Julie's Organic Sorbet. Yum.
Okey dokey. We're running a little behind schedule due to some foreseen circumstances. Our original plan was to hit the ground running on August 1 with our fridge barren of anything but package-free ingredients. As it turned out, we left town for almost two weeks leading right up to the beginning of the month and despite our best efforts we still have a few perishable, packaged items to plow through.

Maybe that's Lesson One -- getting rid of food packaging can be harder than it seems. Or, there's more hyper-packaged stuff in your fridge than you may realize. After tonight's dinner, we are left with a package of grass-fed ground beef, a blob of mango sorbet, and a smattering of condiments.


We'll get more into the nitty-gritty of this experiment in later posts, but we want to repeat that the goal here is no net kitchen waste. That's more involved than you might think...it's not just about eating our peas and avoiding food waste but also about avoiding producing waste in the first place in the form of ubiquitous-yet-invisible packaging.

Okay. On to the fun stuff. Here's what Audrey made us for dinner last night:


From left to right, clockwise: frosted glass of ESB homebrew, freegan organic butter on homemade carrot-currant-walnut bread, garden veggies salad on fresh mozzarella, and garden kale chips.

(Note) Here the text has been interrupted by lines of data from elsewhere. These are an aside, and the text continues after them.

Calculated properties

crystal	space group	system	theory	V/N [Å^3/atom]	lab value
BeCdSe₄Zn₂	Pmm2	-	PET-OMat-S (machine-learned potential)	23.3	-
antiperovskite tetracobalt nitride	-	under biaxial strain of -3% in the (111) plane	PBEsol	9.6	-
CdHg₃STe₃	R3m	-	PET-MAD-S 1.6 (machine-learned potential)	32.9	-
Mg₇Se₆Te	R3m	-	PBEsol	27.1	-
As₄HgSn₂Zn	I-4	-	PET-OMAD-S (machine-learned potential)	26.5	-
K2ThPbSeS3	Pm	-	r²SCAN	29.5	-
RuTi₂	I4/mmm	-	vdW-DF3-opt1	14.8	-
AlAs₃Ga₄P₂	R3m	-	r²SCAN	21.8	-
MgAl2O4 spinel	Fd-3m	+1.6% uniaxial strain along [110]	r²SCAN	9.5	unstrained MgAl2O4 (Fd-3m): volume = 9.45 Å³/atom (diffraction)
CdGe₂P₃SbZn	P1	pressure: 8 GPa	PBEsol	20.8	-
Li4HgP2	R-3m	-	PET-OMAD-S (machine-learned potential)	18.4	-
ordered GaP₀.₂As₀.₈	I-4m2	under biaxial strain of +1.6% in the (001) plane	r²SCAN	22.6	-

Calculated properties

| Crystal | Space group | System | Functional | Result | experiment |
|---|---|---|---|---|---|
| calcite-type VBO$_3$ | R$\bar{3}$c | spin-polarized, FM | rSCAN | net magnetization 0.4 μB per atom | VBO3 (R-3c): saturation moment per atom 0.362 μB (single crystal, static magnetisation) |
| Bi | Im$\bar{3}$m | - | r²SCAN | N(E) within ~0.4 eV of E$_F$ 0.639 states/eV per atom; total energy with respect to the R$\bar{3}$m structure 232.8 meV per atom | - |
DFT results

With r²SCANh, we obtain for OsGe2 (space group C2/m, no. 12) a volume of 15.5 Å³/atom.
With AM05, we obtain for NiCr2O4 (space group Fd-3m) a volume of 9.8 Å³/atom. Experimentally, it has a volume of 10.24 Å³/atom (302 K, diffraction).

{"formula": "Pt4LaBa5", "sg": "C2/m, #12", "xc": "r2SCAN meta-GGA", "density of states at the Fermi level with spin-orbit coupling [per eV per atom]": 0.52}
{"formula": "ZnAu12Cu3", "sg": "P4/mmm, #123", "xc": "r2SCAN meta-GGA", "density of states at the Fermi level with spin-orbit coupling [per eV per atom]": 0.29}
{"formula": "Tl-2234 (Cu4Ca3Ba2Tl2O12)", "xc": "r2SCAN meta-GGA", "density of states at the Fermi level with spin-orbit coupling [per eV per atom]": 0.09}
{"formula": "MnFe2Ir", "sg": "P4/mmm", "xc": "r2SCAN meta-GGA", "density of states at the Fermi level with spin-orbit coupling [per eV per atom]": 0.47, "cohesive energy with SOC [eV per atom]": 4.90}
{"formula": "Al3PtCa2", "sg": "P6_3/mmc, #194", "xc": "r2SCAN meta-GGA", "density of states at the Fermi level with spin-orbit coupling [per eV per atom]": 0.38, "cohesive energy with SOC [eV per atom]": 4.09}
{"formula": "ZrTaNb2Co2", "sg": "Fmm2", "xc": "r2SCAN meta-GGA", "density of states at the Fermi level with spin-orbit coupling [per eV per atom]": 0.94, "cohesive energy with SOC [eV per atom]": 5.94}
{"formula": "Sn6NiSr2", "sg": "Amm2, #38", "xc": "r2SCAN meta-GGA", "density of states at the Fermi level with spin-orbit coupling [per eV per atom]": 0.39}
{"formula": "IrFe2Zr6", "sg": "Immm, #71", "xc": "r2SCAN meta-GGA", "density of states at the Fermi level with spin-orbit coupling [per eV per atom]": 0.81, "cohesive energy with SOC [eV per atom]": 5.68}
{"formula": "Nb2SbO6", "sg": "C2/c, #15", "xc": "r2SCAN meta-GGA", "density of states at the Fermi level with spin-orbit coupling [per eV per atom]": 0.14}
{"formula": "PtYSi3", "sg": "I4mm, #107", "xc": "r2SCAN meta-GGA", "density of states at the Fermi level with spin-orbit coupling [per eV per atom]": 0.30, "cohesive energy with SOC [eV per atom]": 5.40}
{"formula": "AlPtSi", "sg": "F-43m, #216", "xc": "r2SCAN meta-GGA", "density of states at the Fermi level with spin-orbit coupling [per eV per atom]": 0.30, "cohesive energy with SOC [eV per atom]": 5.26}
{"formula": "SnRu4Sc5", "sg": "P4/mmm, #123", "xc": "r2SCAN meta-GGA", "density of states at the Fermi level with spin-orbit coupling [per eV per atom]": 0.45}
{"formula": "Ga3ZnIr4Sr2", "sg": "P-4m2, #115", "xc": "r2SCAN meta-GGA", "density of states at the Fermi level with spin-orbit coupling [per eV per atom]": 0.36}
{"formula": "half-Heusler SnInLi", "xc": "r2SCAN meta-GGA", "density of states at the Fermi level with spin-orbit coupling [per eV per atom]": 0.05}
{"formula": "AlMg14Sb", "sg": "Amm2, #38", "xc": "r2SCAN meta-GGA", "density of states at the Fermi level with spin-orbit coupling [per eV per atom]": 0.33}
{"formula": "Hf3Zr2TaN6", "sg": "C2/m", "xc": "r2SCAN meta-GGA", "density of states at the Fermi level with spin-orbit coupling [per eV per atom]": 0.33, "cohesive energy with SOC [eV per atom]": 7.21}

Computed values

α-cristobalite SiO2(101) with 4.9 single silanols per nm², reaction O-AlMe(OiPr)* + O3 → O-Al(OiPr)(OOOMe)* (oxidant's insertion; following O-H* + AlMe2(OiPr) → O-AlMe(OiPr)* + CH4; the grafted Al is bonded to one O and one OH of the surface), 1.63 nm² cell; r²SCAN+rVV10 (remark: not checked against measurements); E<sub>ads</sub> of the unreacted molecule (negative = bound) -0.32 eV; reaction energy with the separated reactants as the zero of energy, to the product -3.50 eV
bare Si(100), with buckled dimers (p(2×2)), etch step CF4(g) → CF3 (on 1 Si) + F (on 1 Si) (CF4 breaking its C-F bond), 1.18 nm² cell; r²SCAN+rVV10 (remark: not checked against measurements); adsorption energy E<sub>ads</sub> prior to reaction, with negative values for exothermic adsorption -0.20 eV; reaction energy with the separated reactants as the zero of energy -3.05 eV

DFT results

YCu (Pm-3m) was studied in vdW-DF3-opt2, where its V/N equals 20.5 Å³ per atom. Within r²SCAN+D3, beta-FeB (No. 62) is found to have a V/N of 8.0 Å³ per atom. Experimentally, FeB (Pnma) has a volume of 8.23 Å³/atom (300 K, diffraction).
Computed values

[r²SCAN] LaMgSn (space group Pnma): number of 5d electrons per lanthanum atom in filled states = 2.4, lanthanum 5d band centre (filled states only, Fermi level at zero) = -1.82 eV, number of 4f electrons per lanthanum atom in filled states = 0.1, lanthanum 4f band centre (filled states only, Fermi level at zero) = -1.49 eV, number of 5s electrons per tin atom in filled states = 1.5, tin 5s band centre (filled states only, Fermi level at zero) = -7.65 eV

1. TiMoCN (space group P4/mmm, No. 123), using the TiZrCN cell parameters: DFT (LDA) density of states N(E) averaged over approximately E$_F$ ± 0.2 eV 0.583 states/eV per atom, average band velocity magnitude at E$_F$ 5.528 10⁵ m/s
2. Cd$_3$Sn$_2$Se$_2$Te$_3$ (space group C2/m, No. 12), (001) in-plane biaxial strain of -0.75%: HISS density of states N(E) averaged over approximately E$_F$ ± 0.2 eV 0.034 states/eV per atom
3. Cr3NbZr2N6 (space group P3m1): PET-OMat-S (machine-learned potential) volume per atom 10.3 Å^3/atom
4. C$_8$H$_8$OS$_2$ (space group P$\bar{1}$, No. 2), (001) in-plane biaxial strain of +1.5%, no out-of-plane cell relaxation: rVV10 strain energy E$_s$ 0.320 meV per atom, average of the two in-plane principal stresses (tension taken as positive) 0.388 GPa
5. C10H8Br2Cl2Sb2Pt (space group P-1): HSE06+D3(BJ) volume per atom 14.2 Å^3/atom
6. tetragonal InTe (space group I4/mcm): DFT (r2SCAN) photon energy at which the absorption coefficient reaches 10 μm⁻¹ 1.883 eV, reflectance (589 nm) 42.82 %, refractive index at 589 nm 4.638, extinction coefficient k at 589 nm 0.810, refractive index at 193 nm 1.060, extinction coefficient k at 193 nm 2.167
7. AgRa$_2$ReO$_6$ (space group Fm$\bar{3}$m, No. 225): DFT (r2SCAN) formation energy from the elements -2.14 eV per atom
8. V4Cd5O12 (space group C2/c), on the lattice of V4Mn5O12: mBEEF net magnetization 0.29 μ_B/atom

1. Cd4Zn3S5Te2 (R3m): Stillinger-Weber (force field) (remark: without LO-TO splitting) highest phonon wavenumber at q = 0 (without LO–TO splitting) 431 cm⁻¹
2. ScAgCd2 (Fm-3m), +1.6% biaxial strain in the (111) plane: PBEsol (remark: without LO-TO splitting) highest phonon wavenumber at q = 0 (without LO–TO splitting) 213 cm⁻¹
DFT results

With r2SCAN + SOC, we obtain for In2O6Zn3 [P21/m] a valence spin splitting of 0.00 meV, a valence spin splitting coefficient α of 0.00 eV Å, a conduction spin splitting of 0.00 meV and a conduction spin splitting coefficient α of 0.00 eV Å.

| crystal | space group | method | heat of formation [eV atom⁻¹] |
|---|---|---|---|
| SrTaNO2 | P4mm | DFT-HSE06 | -2.4 |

Calculated properties

Ti2Nb2C3 [C2/m], (001) surface, 5.3 Å film / r2SCAN+SOC / work function: 3.5 eV
(110)-oriented Ca2AuBi surface [Fm-3m], thickness t = 10.6 Å / LAK (remark: doubtful: it includes the strain energy of another functional's geometry) / surface energy per unit area: 0.5 J m⁻²
InSn [I41/amd], (110) surface, 6.9 Å film / r2SCAN / work function: 4.1 eV
TiWCo4 [P-6m2], scandium substitutional on titanium (Sc(Ti)), site fraction 1/6 / r2SCAN / energy of substitution: 0.2 eV
SrAu2SnS4 [I222], (010) surface, 19.0 Å film / r2SCAN / surface energy per unit area: 0.4 J m⁻²
Al3GaP4S12Se4 [P1] / r2SCAN / enthalpy of formation: -0.6 eV atom⁻¹
IrN2 [P21/c] / CAM-B3LYP / calculated band-gap energy: 4.0 eV
La2AgZn4Ge3 [C222] / r2SCAN+SOC / density of states within about 0.4 eV of the Fermi energy: 0.260 states/eV per atom
K2HgSnSe4 [I-42m], indium substitutional on mercury (In(Hg)), site fraction 1/4 / HSE06 (remark: doubtful: the k-mesh, or the interpolation on it, may be too coarse) / energy of substitution: 0.2 eV
(110)-oriented CaCuBi surface [F-43m], thickness t = 11.6 Å / PBEsol+D3(BJ) / work function: 3.4 eV
Ag3In4Sn [P3m1] / r2SCAN / a: 3.185 Å / c lattice constant: 20.82 Å
Pt2Ni5Al7 [P2/m] / PBEsol / enthalpy of formation: -0.8 eV atom⁻¹
(101)-oriented BaMgCu surface [P4/nmm], thickness t = 7.8 Å / HSE06 / work function: 3.2 eV
Rb2CuVS4 [Fddd], Ti substituting for V, 1 in 4 / SOGGA (remark: doubtful) / total spin moment ms of the cell: 0.496 Bohr magnetons / max. atomic spin moment ms: 0.069 Bohr magnetons
Pd6Cu3AgSb2 [Cm] / r2SCAN (remark: doubtful: it includes the strain energy of another functional's geometry) / E_mix (ref. Pd3Ag2Sb and Pd3Cu2Sb, both Cmmm): 12.36 meV/atom
PtPdSi [P4/nmm], Ga substituting for Si, 1 in 8 / MS-B86bl / energy of substitution: -0.1 eV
First-principles data

TiRuTe in F-43m, #216 was studied in r²SCAN+rVV10, where its magnetic moment per atom equals 0.00 Bohr magnetons per atom.
Be10O7N2 in P3m1, #156 was studied in DFT-r2SCAN, where its E_hull (compound itself excluded from the hull) equals 44 meV atom⁻¹ and its cohesive energy E_c equals 6.02 eV/atom.
LiGaSb2 in Pca21 was studied in r²SCAN+rVV10, where its shear elastic modulus equals 21 GPa and its elastic modulus (E) equals 53 GPa.
CsGaS2-mC16 in C2/c was studied in DFT-HSE06, where its electron Fermi-surface complexity factor calculated with the HSE06 hybrid functional equals 1.1, its HSE06 electron effective mass along the lightest direction equals 0.33 m_0, its effective mass m* of electrons along the axis of largest mass from the HSE06 hybrid functional equals 0.72 m_0, its minimum vertical separation between the two lowest conduction bands near the CBM (HSE06) equals 0.32 eV, its assured HSE06 conduction-band complexity factor equals 1 and its assured electron density-of-states effective mass (HSE06) equals 0.33 m_0.
Within DFT-r2SCAN, LiTi3C2O2 in R-3m, #166 (spin-orbit: if heavy) is found to have a ρ_ph(300 K) along the best-conducting direction (r2SCAN, SOC-corrected where applicable) of 11.17 μΩ cm, a r2SCAN electrical resistivity anisotropy ratio (max/min, including any SOC correction) of 73.14, a r2SCAN Ziman electron-phonon resistivity at 77 K, SOC-corrected where applicable of 0.66 μΩ cm, a temperature coefficient of the phonon-limited resistivity at 300 K of 0.514 % per K, a Drude relaxation time at 300 K (r2SCAN, with any spin-orbit correction) of 19.2 fs and an unscreened plasma frequency (r2SCAN, spin-orbit corrected where applicable) of 3.91 eV.
Lu6BeI12 in R-3 was studied in DFT-HSE06, where its strongest IR-active phonon frequency from the HSE06 hybrid functional equals 499 cm⁻¹, its band strength A of the most intense infrared absorption with the HSE06 hybrid functional equals 2859 km/mol per formula unit, its total IR intensity per unit volume (HSE06) equals 7.71 km/mol per Å³, its HSE06 IR intensity ratio I_max/ΣI equals 51 % and its HSE06 maximum zone-center phonon frequency without the non-analytical term correction equals 516 cm⁻¹.
Within r²SCAN+rVV10, ScB in Cmcm, #63 (remark: the magnetic order is undecided) is found to have a maximum local magnetic moment of 0.12 μ_B, a saturation magnetic polarisation J_s of 0.11 T and a magnitude of the spin polarization at the Fermi level of 48 %.
BiGaO2 in R-3m, #166 was studied in DFT-r2SCAN, where its magnetic moment per atom equals 0.00 Bohr magnetons per atom.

Simulation summary

Calculations on Hf10Ga3C6 (Pm) with r2SCAN yield a volume of 15.9 Å^3/atom.
Calculations on Ti6ZnSb (P-6m2) with r2SCAN+rVV10 yield a volume of 16.8 Å^3/atom.
With HSE06, we obtain for orthorhombic SrTcO3 a volume of 12.3 Å^3/atom.
With r2SCAN, we obtain for ZnAl (No. 166) a volume of 15.2 Å^3/atom.
Calculations on In8Ga16AsN23 (No. 6) with HSE06 yield a volume of 12.9 Å^3/atom.
Calculations on Ta11TcGe24 (Pmmm) with r2SCAN yield a volume of 15.9 Å^3/atom.
With r2SCAN, we obtain for HfRe3N6 (P63/mcm) a volume of 11.4 Å^3/atom.
Calculations on Ba11Bi4Te5 (No. 9) with r2SCAN+rVV10 yield a volume of 42.9 Å^3/atom.
Calculations on Na4Zn3Se5 (No. 62) with r2SCAN yield a volume of 22.6 Å^3/atom.
Calculations on La6SnGe2S14 (P3) with r2SCAN yield a volume of 24.3 Å^3/atom.
Calculations on V2TcFe (Fm-3m) with r2SCAN yield a volume of 13.1 Å^3/atom.
With r2SCAN, we obtain for WGe (P4/mmm) a volume of 15.2 Å^3/atom.
Calculations on CaCoSi2 (No. 11) with r2SCAN yield a volume of 16.4 Å^3/atom.
With r2SCAN, we obtain for Li2Be8C3N2 (No. 166) a volume of 6.9 Å^3/atom.
Calculations on LiCuO2 (No. 12) with HSEsol yield a volume of 9.0 Å^3/atom.
With r2SCAN+rVV10, we obtain for Sn(SO4)(SeO4) (No. 147) a volume of 13.2 Å^3/atom.
Calculations on Ni8In4MoTe8 (No. 194) with r2SCAN+rVV10 yield a volume of 20.1 Å^3/atom.
With r2SCAN, we obtain for CuReO4 (Cmcm) a volume of 13.7 Å^3/atom.
Calculations on Ac2MgHfTe6 (No. 14) with r2SCAN+rVV10 yield a volume of 31.6 Å^3/atom.
Calculations on CuAs2O6 (No. 12) with r2SCAN yield a volume of 9.9 Å^3/atom.
With r2SCAN, we obtain for InGaO2 (No. 166) a volume of 12.7 Å^3/atom.
With HSEsol, we obtain for Mg13InTe7Se7 (R3) a volume of 29.6 Å^3/atom.
Calculations on V2MoO8 (No. 35) with r2SCAN+rVV10 yield a volume of 12.9 Å^3/atom. In experiments on it, the volume is 13.18 Å³/atom (diffraction).
Calculations on Hf21Te6Se8 (No. 44) (ISPIN = 1) with r2SCAN+rVV10 yield a volume of 22.5 Å^3/atom.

With r2SCAN meta-GGA, we obtain for tetragonal Mn1 O6 Sn1 Sr2 in P4/mmm, no. 123 (remark: not the ground state) a magnetic moment of 0.31 μB per atom.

1. Cs-Sr-Bi compound CsSrBi (Pnma): r2SCAN+rVV10 bulk modulus 20 GPa
2. Sc<sub>2</sub>SbSe (Pmmn): DFT (r2SCAN) shear modulus 48 GPa, Young's modulus 118 GPa
3. zinc indium tin oxide (ZnIn<sub>2</sub>SnO<sub>6</sub>) (R3): r2SCAN+rVV10 net moment 0.00 μB per atom
4. HTB-FeF<sub>3</sub>: r2SCAN+U largest atomic moment 4.10 μB, magnetisation 0.00 T, lead of parallel spins over the best other order -109 meV per magnetic atom [expt.: FeF3 (R-3c): saturation magnetisation = 0.004 T (300 K); FeF3 (pyrochlore, Fd-3m): ordered moment = 3.32 μB (for Fe, neutron diffraction)]
5. HfTiSbTe<sub>6</sub> (P312), without spin polarization: r2SCAN+rVV10 density 6.70 g/cm³, cohesive energy 3.86 eV/atom, states at Fermi level 0.428 per eV per atom
6. BaTe2O7 (Imma): DFT (r2SCAN) electronic permittivity by r2SCAN 3.89
7. Mn-Al compound Mn<sub>2</sub>Al<sub>9</sub> (Cmcm): DFT (r2SCAN) volume 14.9 Å³ per atom
8. Ge<sub>2</sub>SiS<sub>6</sub> (Fdd2): r2SCAN+rVV10 volume 22.8 Å³ per atom
9. V7MnGa4N4 (P63mc): DFT (r2SCAN) volume 11.7 Å³ per atom
10. TaGe2 (I4/mcm): the learned potential PET-MAD, at its own relaxed structure and not DFT's volume in a learned potential, at its own relaxed structure 17.97 Å³ per atom, formation energy in a learned potential, at its own relaxed structures 0.028 eV per atom, energy above rivals in a learned potential, at its own relaxed structures 249 meV per atom [expt.: TaGe2 (P6222): volume = 15.79 Å³/atom (diffraction)]
11. Ag3Sn6As (P21/m): DFT (r2SCAN) energy of formation 0.04 eV per atom
12. yttrium molybdenum nitride (Y<sub>2</sub>MoN<sub>3</sub>) (Pmc2<sub>1</sub>): DFT (r2SCAN) volume 12.8 Å³ per atom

First-principles data

Q: What does r²SCAN give for MgCd2TeO6 (Fm-3m)?
A: The atomic volume is 12 A^3/atom.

Sb2ScBiSe3Te3 in No. 6 by r²SCAN+D3(BJ) -> mixing energy relative to Sb2Sc2Se3Te3 and Sb2Bi2Se3Te3 in the R3m structure -1.850 meV/atom
Sb4Sc3BiSe6Te6 in No. 6 by MS0 (remark: doubtful: it includes the strain energy of another functional's geometry) -> mixing energy relative to Sb2Sc2Se3Te3 and Sb2Bi2Se3Te3 in the R3m structure 12.66 meV/atom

tetragonal BaSrCa2P2O (I4mm), -1% uniaxial deformation along [001] | DFT-HSE06 | average volume per atom 24.5 A^3/atom
cubic NiZrF6 (Fm-3m), biaxially strained by +1.5% in the (001) plane, cell otherwise fixed | PBE0-1/3 | magnetization M 0.25 Bohr magnetons per atom
chalcopyrite CuAlS2 (I-42d), biaxial ε∥ = +1.5%, (110) plane | PET-OMAD-S (machine-learned potential) | strain-induced change in total energy 3.815 meV atom⁻¹ | mean in-plane stress σ∥ (positive = tensile) 2.218 GPa
Zn4S3Se (Cm) | DFT-r2SCAN | static εr 8.7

Simulation summary

* Zr4In2CP (P-3m1): r2SCAN meta-GGA ε_2^inter(3 eV) 12, ε_2^inter(5 eV) 9.6
* Nb3BAs (Cmcm): r2SCAN meta-GGA ε_2^inter(0.5 eV) 64, ε_2^inter(0.75 eV) 56, ε_2^inter(1 eV) 42, ε_2^inter(1.25 eV) 32, ε_2^inter(1.5 eV) 26, ε_2^inter(2 eV) 22
* La3Tl2Sn5 (Cmmm): r2SCAN meta-GGA ε_2^inter(0.5 eV) 87, ε_2^inter(0.75 eV) 59, ε_2^inter(1 eV) 43, ε_2^inter(1.25 eV) 33, ε_2^inter(1.5 eV) 28, ε_2^inter(2 eV) 20
* rhombohedral Cu15 Rh2 Sr2 (R-3m): r2SCAN meta-GGA ε_2^inter(0.5 eV) 110, ε_2^inter(0.75 eV) 62, ε_2^inter(1 eV) 41, ε_2^inter(1.25 eV) 29, ε_2^inter(1.5 eV) 25, ε_2^inter(2 eV) 19
* tetragonal Ag1 In2 Pt9 (P4/mmm): r2SCAN meta-GGA ε_2^inter(3 eV) 13, ε_2^inter(5 eV) 5.7
* tetragonal Rh4 Ru1 Zr5 (P4/mmm): r2SCAN meta-GGA ε_2^inter(3 eV) 13, ε_2^inter(5 eV) 12
* Sr2Ag5In4 (Fmmm): r2SCAN meta-GGA ε_2^inter(0.5 eV) 55, ε_2^inter(0.75 eV) 64, ε_2^inter(1 eV) 49, ε_2^inter(1.25 eV) 31, ε_2^inter(1.5 eV) 26, ε_2^inter(2 eV) 17
* hexagonal Ag1 Mg3 Pd2 Y3 (P-62m): r2SCAN meta-GGA ε_2^inter(0.5 eV) 94, ε_2^inter(0.75 eV) 69, ε_2^inter(1 eV) 34, ε_2^inter(1.25 eV) 18, ε_2^inter(1.5 eV) 16, ε_2^inter(2 eV) 15
* tetragonal Ca1 Pt2 Zn4 (P4_2/mnm): r2SCAN meta-GGA ε_2^inter(0.5 eV) 27, ε_2^inter(0.75 eV) 31, ε_2^inter(1 eV) 37, ε_2^inter(1.25 eV) 21, ε_2^inter(1.5 eV) 16, ε_2^inter(2 eV) 17
* 5H-CaAlSi (P-6m2): r2SCAN meta-GGA ε_2^inter(3 eV) 12, ε_2^inter(5 eV) 6.8
* rhombohedral Ir1 S6 Ti3 (R-3): r2SCAN meta-GGA ε_2^inter(3 eV) 9.0, ε_2^inter(5 eV) 8.7
* tetragonal Ge1 Pt9 Y2 (P4/mmm): r2SCAN meta-GGA ε_2^inter(0.5 eV) 48, ε_2^inter(0.75 eV) 43, ε_2^inter(1 eV) 30, ε_2^inter(1.25 eV) 26, ε_2^inter(1.5 eV) 26, ε_2^inter(2 eV) 27
* orthorhombic Co1 Ta5 (Cmmm): r2SCAN meta-GGA ε_2^inter(3 eV) 15, ε_2^inter(5 eV) 13
* KNi2P2 (C2/m): r2SCAN meta-GGA ε_2^inter(3 eV) 5.7, ε_2^inter(5 eV) 4.8
* cubic Ca1 In1 Mg1 Y1 (F-43m): r2SCAN meta-GGA ε_2^inter(0.5 eV) 28, ε_2^inter(0.75 eV) 78, ε_2^inter(1 eV) 22, ε_2^inter(1.25 eV) 17, ε_2^inter(1.5 eV) 20, ε_2^inter(2 eV) 20
* tetragonal Pd1 Pt1 Se2 (P-4m2): r2SCAN meta-GGA ε_2^inter(0.5 eV) 1.8, ε_2^inter(0.75 eV) 1.4, ε_2^inter(1 eV) 3.5, ε_2^inter(1.25 eV) 6.7, ε_2^inter(1.5 eV) 11, ε_2^inter(2 eV) 18
* Zr3Rh2Cu (Cmmm): r2SCAN meta-GGA ε_2^inter(0.5 eV) 54, ε_2^inter(0.75 eV) 58, ε_2^inter(1 eV) 42, ε_2^inter(1.25 eV) 32, ε_2^inter(1.5 eV) 24, ε_2^inter(2 eV) 11
* Cu5AuZn6 (Cmmm): r2SCAN meta-GGA ε_2^inter(3 eV) 9.8, ε_2^inter(5 eV) 5.5
* cubic Co1 Ni7 (Fm-3m): r2SCAN meta-GGA ε_2^inter(3 eV) 13, ε_2^inter(5 eV) 3.7
* Y3Cu3Ga (C2/m): r2SCAN meta-GGA ε_2^inter(3 eV) 6.7, ε_2^inter(5 eV) 6.8
* La2Cu4AgAl3 (P-4m2): r2SCAN meta-GGA ε_2^inter(3 eV) 7.6, ε_2^inter(5 eV) 7.7
* GdMgNi4 (F-43m): r2SCAN meta-GGA ε_2^inter(0.5 eV) 72, ε_2^inter(0.75 eV) 60, ε_2^inter(1 eV) 52, ε_2^inter(1.25 eV) 39, ε_2^inter(1.5 eV) 29, ε_2^inter(2 eV) 16
* Heusler Pd2MnSn: r2SCAN meta-GGA ε_2^inter(0.5 eV) 17, ε_2^inter(0.75 eV) 12, ε_2^inter(1 eV) 8.9, ε_2^inter(1.25 eV) 5.4, ε_2^inter(1.5 eV) 9.4, ε_2^inter(2 eV) 6.9
* rhombohedral Cu1 Ni1 Rh1 Sr1 (R3m): r2SCAN meta-GGA ε_2^inter(3 eV) 10, ε_2^inter(5 eV) 4.2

This meal met our standard and was a tasty success. As we'll probably reference later, we have calculated that the homebrew is a net waste reducer: we get bulk ingredients (albeit in three or four small plastic bags) from the Reno Homebrewer, reuse our bottles and six-pack carriers, and create new waste in the form of bottle caps. We compost our spent grains and leftover beer muck, reuse our glass bottles, and our beer (probably??) has a lower transportation footprint than bottled beer.

(We'll reach out to the Reno Homebrewer folks in the course of this experiment and try to fill in some of these gaps.)

buttahhh
If you're wondering what "freegan" means, here's a better overview than I can give: http://freegan.info. As you'll see, we get some (but by no means all) of our food from dumpsters and other commercial waste/excess. In this case, we scored more than 30 pounds of organic butter back in mid-February and stacked it in the freezer. We've still got about a third of it left.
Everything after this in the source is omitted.